We propose SADGE, a quantitative similarity metric that predicts the performance of synthetic image datasets for common computer vision tasks without downstream model training. Estimating whether a synthetic dataset will lead to a model that performs well on real-world data remains a bottleneck in model development. Existing evaluation metrics (e.g., PSNR, FID, CLIP) primarily measure semantic alignment between real and synthetic images (Appearance Similarity Score). Less commonly, structural similarity between images is considered to assess the domain gap (Geometric Similarity Score). However, to the best of our knowledge there exists no studies that evaluate which similarity metric is the best downstream predictor for a given synthetic dataset. In this paper, we show over a wide variety of different synthetic datasets and downstream tasks that neither appearance nor geometry alone can reliably predict downstream performance; rather, it is their non-linear interplay that dictates synthetic data utility.
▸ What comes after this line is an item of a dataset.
# Values estimated by a neural network for known or invented materials (not first-principles results)

We ran ML-hybrid DFT (HSE06) on Ba$_{3}$Al$_{4}$O$_{9}$ [P$\bar{1}$, #2] and found that its predicted band gap is 5.35 eV. When Ba4Ag8ClF23 [C2/m] is calculated with ML-hybrid DFT (HSE06), the predicted band gap is 1.27 eV. When Ba$_{3}$ScGaP$_{4}$ [Pnnm, #58] is calculated with ML-hybrid DFT (HSE06), the predicted band gap is 1.35 eV. When K$_{2}$Sr$_{2}$AcYAs$_{4}$O$_{16}$ [Pmm2, #25] is calculated with ML-hybrid DFT (HSE06), the predicted band gap is 5.40 eV. When ICl [Cmcm] is calculated with ML-HSE06+D3, the predicted band gap is 2.40 eV. We ran ML-hybrid DFT (HSE06) on Ti$_{3}$Ni$_{2}$Rh$_{2}$ [C2/m, #12] and found that its predicted band gap is 0.00 eV. When Mg2PaN3 [C2/m] is calculated with ML-hybrid DFT (HSE06), the predicted band gap is 3.11 eV. When K$_{4}$Zn$_{2}$GeSn [Amm2, #38] is calculated with ML-hybrid DFT (HSE06), the predicted band gap is 0.67 eV. We ran ML-DD-RSH-CAM with spin-orbit coupling on AuZn$_{2}$GaS$_{4}$ [I$\bar{4}$2m, #121] and found that its predicted band gap is 2.70 eV. When K$_{7}$NaGe$_{8}$O$_{12}$ [R3, #146] is calculated with ML-hybrid DFT (HSE06), the predicted band gap is 2.33 eV. When Mg2CdIn3PdF13 [C2/c] is calculated with ML-hybrid DFT (HSE06), the predicted band gap is 2.50 eV. When HfZrTiSi4SbSe [Cmcm] is calculated with ML-hybrid DFT (HSE06), the predicted band gap is 0.00 eV. When La$_{6}$Sn$_{4}$Te$_{19}$Pb$_{4}$ [P$\bar{1}$, #2] is calculated with ML-hybrid DFT (HSE06), the predicted band gap is 0.82 eV. We ran ML-hybrid DFT (HSE06) on Cs$_{6}$HBrCl$_{2}$F$_{2}$ [P$\bar{1}$, #2] and found that its predicted band gap is 4.28 eV. We ran an ML model of an optimally tuned hybrid with spin-orbit coupling on Gd$_{2}$MoO$_{6}$ [P4$_{2}$/mnm, #136] and found that its predicted band gap is 3.50 eV. We ran ML-G0W0 with spin-orbit coupling on Hg(NO3)2 [Ccce] and found that its predicted band gap is 4.87 eV. We ran ML-hybrid DFT (HSE06) on Na$_{2}$MgCl$_{4}$ [Fd$\bar{3}$m, #227] and found that its predicted band gap is 6.44 eV. When S$_{2}$O$_{6}$I$_{2}$F$_{2}$ [P2$_{1}$2$_{1}$2$_{1}$, #19] is calculated with ML-hybrid DFT (HSE06), the predicted band gap is 3.62 eV. When CsSc3TiAg7F21 [P-1] is calculated with ML-hybrid DFT (HSE06), the predicted band gap is 3.92 eV. We ran ML-hybrid DFT (HSE06) on Sr$_{3}$Sn$_{2}$MoO$_{9}$ [C2/m, #12] and found that its predicted band gap is 1.77 eV. We ran ML-hybrid DFT (HSE06) on Rb4Y3BiO8 [R-3m] and found that its predicted band gap is 3.99 eV. When K$_{2}$Lu$_{3}$Sc$_{8}$Ga$_{3}$O$_{22}$ [Cmme, #67] is calculated with ML-DD-RSH-CAM, the predicted band gap is 6.94 eV. When K3MgMoO6 [R-3c] is calculated with ML-hybrid DFT (HSE06), the predicted band gap is 0.16 eV. We ran ML-hybrid DFT (HSE06) on Rb$_{3}$ScSe$_{3}$ [C2/m, #12] and found that its predicted band gap is 3.26 eV. When Lu$_{3}$ScAl$_{12}$O$_{24}$ [Pca2$_{1}$, #29] is calculated with ML-hybrid DFT (HSE06), the predicted band gap is 6.08 eV. When KZnB3O6 [Amm2] is calculated with ML-hybrid DFT (HSE06), the predicted band gap is 5.94 eV. When HfZrCl$_{8}$ [Cmmm, #65] is calculated with ML-hybrid DFT (HSE06), the predicted band gap is 4.11 eV. We ran ML-hybrid DFT (HSE06) on K$_{5}$Na$_{25}$Al$_{3}$Ga$_{2}$As$_{15}$ [C222$_{1}$, #20] and found that its predicted band gap is 1.35 eV. When Pb$_{7}$BaTi$_{8}$O$_{24}$ [Pm$\bar{3}$m, #221] is calculated with ML-DD-r2SCANH with spin-orbit coupling, the predicted band gap is 2.76 eV. When In8Pu(PF6)7F6 [P-1] is calculated with ML-HSEsol, the predicted band gap is 2.43 eV. When Nb$_{13}$O$_{33}$ [C2, #5] is calculated with ML-hybrid DFT (HSE06), the predicted band gap is 0.39 eV. When Na$_{2}$SrPbSnTeSe$_{3}$ [R3m, #160] is calculated with ML-GW (G0W0@HSE06), the predicted band gap is 1.64 eV.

Specifically, we measure how commonly used Appearance and Geometric Similarity metrics computed between synthetic and real images correlate with downstream performance in object detection, semantic segmentation, and pose estimation. Across five public synthetic-to-real benchmark families and 15 dataset-level variants (79k image pairs), SADGE achieves the strongest association with downstream transfer performance under both linear and rank-based criteria, reaching Pearson r=0.88 and Spearman rho=0.77. We compute for each combination of geometry-based methods and appearance-based approaches SADGE scores across all benchmark families. The best configuration is obtained by fusing DINOv3 appearance similarity with MASt3R geometric consistency through a constrained bilinear interaction, outperforming both the strongest geometry-only baseline and the strongest appearance-only baseline .